In 1940 the population climbed to 619, and it reached a high of 685 by 1970. Transportation has once again been Keota's salvation, but instead of the railroad, Keota at the turn of the twenty-first century is the home to the "Port of Keota," a stop on the busy McClellan-Kerr Arkansas River Navigation System. Perhaps because of the port, or because of the community's location on the banks of Kerr Lake, light industry was beginning to be drawn to the town at the end of the twentieth century. The nearby Otter Creek Archaeological Site (NR 74001661) is listed in the National Register of Historic Places. The 2000 census registered 517 residents and the 2010 census, 564. The April 2020 census reported 438 residents.
Learn More
John P. Gilday and Mark H. Salt, eds., Oklahoma History, South of the Canadian: Historical and Biographical (Chicago: S. J. Clarke Publishing Co., 1925).

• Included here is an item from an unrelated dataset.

Computed values

Formula, Space group, Theory, Remark, Energy of mixing from Cu5Au and Cu5Ag in the Cmmm structure [meV/atom]
Ag1 Au1 Cu10, "C2/m, no. 12", optB86b-vdW, doubtful: it includes the strain energy of another functional's geometry, -0.559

Haskell County History: Indian Territory to 1988 (N.p.: Haskell County Historical Society, 1989).
George H. Shirk, Oklahoma Place Names (2d ed.; Norman: University of Oklahoma Press, 1974).
Citation
The following (as per The Chicago Manual of Style, 17th edition) is the preferred citation for articles:
Glenn O. Hyder, “Keota,” The Encyclopedia of Oklahoma History and Culture, https://www.okhistory.org/publications/enc/entry?entry=KE009.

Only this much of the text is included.